- **WORK REQUEST**: Find the word "glass" in the data, then copy each line where it is found.

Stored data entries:
○ ○ ○

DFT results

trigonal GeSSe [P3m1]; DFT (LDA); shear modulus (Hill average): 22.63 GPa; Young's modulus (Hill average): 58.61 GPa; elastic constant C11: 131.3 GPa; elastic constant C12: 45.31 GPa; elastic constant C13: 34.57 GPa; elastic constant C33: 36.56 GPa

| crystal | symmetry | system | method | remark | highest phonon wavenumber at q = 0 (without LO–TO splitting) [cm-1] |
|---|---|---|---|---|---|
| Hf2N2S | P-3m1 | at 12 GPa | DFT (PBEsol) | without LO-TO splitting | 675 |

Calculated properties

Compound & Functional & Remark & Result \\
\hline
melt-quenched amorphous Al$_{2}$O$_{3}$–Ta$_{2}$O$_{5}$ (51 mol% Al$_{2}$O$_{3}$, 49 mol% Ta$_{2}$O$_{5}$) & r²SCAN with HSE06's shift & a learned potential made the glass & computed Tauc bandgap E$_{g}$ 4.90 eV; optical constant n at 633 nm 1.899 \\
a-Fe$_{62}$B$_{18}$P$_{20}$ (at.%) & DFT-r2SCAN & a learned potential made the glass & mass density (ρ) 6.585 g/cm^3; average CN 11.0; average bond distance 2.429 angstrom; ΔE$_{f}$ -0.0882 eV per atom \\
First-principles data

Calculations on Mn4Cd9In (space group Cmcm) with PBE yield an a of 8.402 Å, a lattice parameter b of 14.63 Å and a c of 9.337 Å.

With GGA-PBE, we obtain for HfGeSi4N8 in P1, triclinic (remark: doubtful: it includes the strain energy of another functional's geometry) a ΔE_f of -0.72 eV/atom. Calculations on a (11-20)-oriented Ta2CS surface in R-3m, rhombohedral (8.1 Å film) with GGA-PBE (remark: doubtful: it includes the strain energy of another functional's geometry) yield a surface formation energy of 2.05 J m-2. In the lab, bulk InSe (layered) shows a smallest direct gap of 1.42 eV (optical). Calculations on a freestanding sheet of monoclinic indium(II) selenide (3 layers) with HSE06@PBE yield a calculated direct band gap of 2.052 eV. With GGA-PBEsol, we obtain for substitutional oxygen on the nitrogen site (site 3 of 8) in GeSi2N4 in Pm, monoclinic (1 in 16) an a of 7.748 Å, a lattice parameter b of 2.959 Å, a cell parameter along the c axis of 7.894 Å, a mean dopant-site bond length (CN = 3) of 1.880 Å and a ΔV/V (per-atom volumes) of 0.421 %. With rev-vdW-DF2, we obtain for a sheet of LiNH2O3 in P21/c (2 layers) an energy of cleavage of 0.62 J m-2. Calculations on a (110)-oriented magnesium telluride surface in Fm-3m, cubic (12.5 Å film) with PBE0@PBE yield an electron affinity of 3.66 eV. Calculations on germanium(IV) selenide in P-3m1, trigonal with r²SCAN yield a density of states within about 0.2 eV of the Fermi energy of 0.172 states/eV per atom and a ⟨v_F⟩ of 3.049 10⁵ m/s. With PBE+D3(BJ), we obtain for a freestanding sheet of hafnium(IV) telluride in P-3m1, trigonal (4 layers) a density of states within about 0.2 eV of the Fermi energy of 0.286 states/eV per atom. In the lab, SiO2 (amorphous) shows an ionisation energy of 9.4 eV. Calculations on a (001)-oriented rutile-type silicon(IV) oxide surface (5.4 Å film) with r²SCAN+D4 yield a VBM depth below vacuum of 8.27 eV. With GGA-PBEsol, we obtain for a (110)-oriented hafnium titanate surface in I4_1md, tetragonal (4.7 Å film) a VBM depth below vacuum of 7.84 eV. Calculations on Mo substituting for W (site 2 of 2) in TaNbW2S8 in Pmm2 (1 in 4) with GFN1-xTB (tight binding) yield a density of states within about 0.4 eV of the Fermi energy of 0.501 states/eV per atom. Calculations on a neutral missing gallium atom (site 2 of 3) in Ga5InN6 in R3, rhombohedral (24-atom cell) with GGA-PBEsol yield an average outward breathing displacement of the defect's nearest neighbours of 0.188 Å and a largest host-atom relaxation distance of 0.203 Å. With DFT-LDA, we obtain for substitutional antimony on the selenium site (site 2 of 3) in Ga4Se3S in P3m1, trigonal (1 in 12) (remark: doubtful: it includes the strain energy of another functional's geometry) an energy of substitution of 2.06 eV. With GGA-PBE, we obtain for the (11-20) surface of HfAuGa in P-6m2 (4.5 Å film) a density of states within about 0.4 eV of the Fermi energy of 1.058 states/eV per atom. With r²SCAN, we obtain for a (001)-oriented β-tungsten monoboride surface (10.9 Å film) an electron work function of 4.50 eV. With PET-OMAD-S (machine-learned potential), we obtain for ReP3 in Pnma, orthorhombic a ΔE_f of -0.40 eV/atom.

○ ○ ○

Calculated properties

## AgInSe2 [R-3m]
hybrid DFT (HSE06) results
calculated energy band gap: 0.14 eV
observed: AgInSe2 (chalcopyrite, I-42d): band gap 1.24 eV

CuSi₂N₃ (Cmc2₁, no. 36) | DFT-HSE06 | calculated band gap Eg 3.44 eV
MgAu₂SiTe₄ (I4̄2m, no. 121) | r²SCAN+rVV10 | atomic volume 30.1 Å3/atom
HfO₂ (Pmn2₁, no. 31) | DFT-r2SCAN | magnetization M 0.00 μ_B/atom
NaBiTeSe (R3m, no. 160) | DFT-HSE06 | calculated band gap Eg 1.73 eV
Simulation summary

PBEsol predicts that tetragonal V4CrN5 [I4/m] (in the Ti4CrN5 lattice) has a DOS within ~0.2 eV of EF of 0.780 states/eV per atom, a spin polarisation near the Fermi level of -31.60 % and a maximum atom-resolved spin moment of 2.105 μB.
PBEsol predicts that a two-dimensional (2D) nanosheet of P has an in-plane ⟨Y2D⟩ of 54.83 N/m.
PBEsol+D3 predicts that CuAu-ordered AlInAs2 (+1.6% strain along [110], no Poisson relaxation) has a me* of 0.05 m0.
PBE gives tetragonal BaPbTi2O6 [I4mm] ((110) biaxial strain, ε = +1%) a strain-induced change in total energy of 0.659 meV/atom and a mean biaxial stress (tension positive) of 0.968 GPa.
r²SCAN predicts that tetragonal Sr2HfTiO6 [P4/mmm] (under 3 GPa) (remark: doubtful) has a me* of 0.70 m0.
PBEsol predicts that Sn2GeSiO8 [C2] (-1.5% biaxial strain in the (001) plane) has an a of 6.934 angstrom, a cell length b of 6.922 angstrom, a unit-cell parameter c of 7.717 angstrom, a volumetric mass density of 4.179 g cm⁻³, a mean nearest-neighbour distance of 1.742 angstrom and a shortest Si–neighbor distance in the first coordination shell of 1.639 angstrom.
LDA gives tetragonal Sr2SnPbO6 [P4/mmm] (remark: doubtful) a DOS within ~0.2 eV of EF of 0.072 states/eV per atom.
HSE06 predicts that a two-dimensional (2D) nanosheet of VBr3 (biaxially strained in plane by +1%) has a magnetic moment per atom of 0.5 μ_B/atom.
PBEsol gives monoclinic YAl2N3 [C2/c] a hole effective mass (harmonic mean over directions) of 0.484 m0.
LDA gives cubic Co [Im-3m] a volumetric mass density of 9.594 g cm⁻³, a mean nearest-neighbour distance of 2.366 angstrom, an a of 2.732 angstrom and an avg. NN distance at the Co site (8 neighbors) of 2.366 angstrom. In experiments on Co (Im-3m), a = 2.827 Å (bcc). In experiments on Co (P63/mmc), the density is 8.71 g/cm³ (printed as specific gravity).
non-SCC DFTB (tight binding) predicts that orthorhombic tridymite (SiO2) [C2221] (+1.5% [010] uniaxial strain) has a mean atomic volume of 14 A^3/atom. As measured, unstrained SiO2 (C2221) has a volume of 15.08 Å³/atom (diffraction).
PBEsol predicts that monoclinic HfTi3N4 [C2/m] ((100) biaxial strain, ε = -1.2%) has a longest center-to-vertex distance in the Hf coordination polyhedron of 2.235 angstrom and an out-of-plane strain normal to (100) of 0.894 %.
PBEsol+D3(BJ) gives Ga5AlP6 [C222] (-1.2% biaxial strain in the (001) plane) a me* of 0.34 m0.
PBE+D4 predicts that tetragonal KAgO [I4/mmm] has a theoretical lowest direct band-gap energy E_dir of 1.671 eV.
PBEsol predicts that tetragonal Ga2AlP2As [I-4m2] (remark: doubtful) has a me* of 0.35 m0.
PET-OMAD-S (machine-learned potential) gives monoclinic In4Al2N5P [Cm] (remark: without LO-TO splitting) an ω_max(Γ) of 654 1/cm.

○ ○ ○

- **FINISHED EXERCISE**:
melt-quenched amorphous Al$_{2}$O$_{3}$–Ta$_{2}$O$_{5}$ (51 mol% Al$_{2}$O$_{3}$, 49 mol% Ta$_{2}$O$_{5}$) & r²SCAN with HSE06's shift & a learned potential made the glass & computed Tauc bandgap E$_{g}$ 4.90 eV; optical constant n at 633 nm 1.899 \\
a-Fe$_{62}$B$_{18}$P$_{20}$ (at.%) & DFT-r2SCAN & a learned potential made the glass & mass density (ρ) 6.585 g/cm^3; average CN 11.0; average bond distance 2.429 angstrom; ΔE$_{f}$ -0.0882 eV per atom \\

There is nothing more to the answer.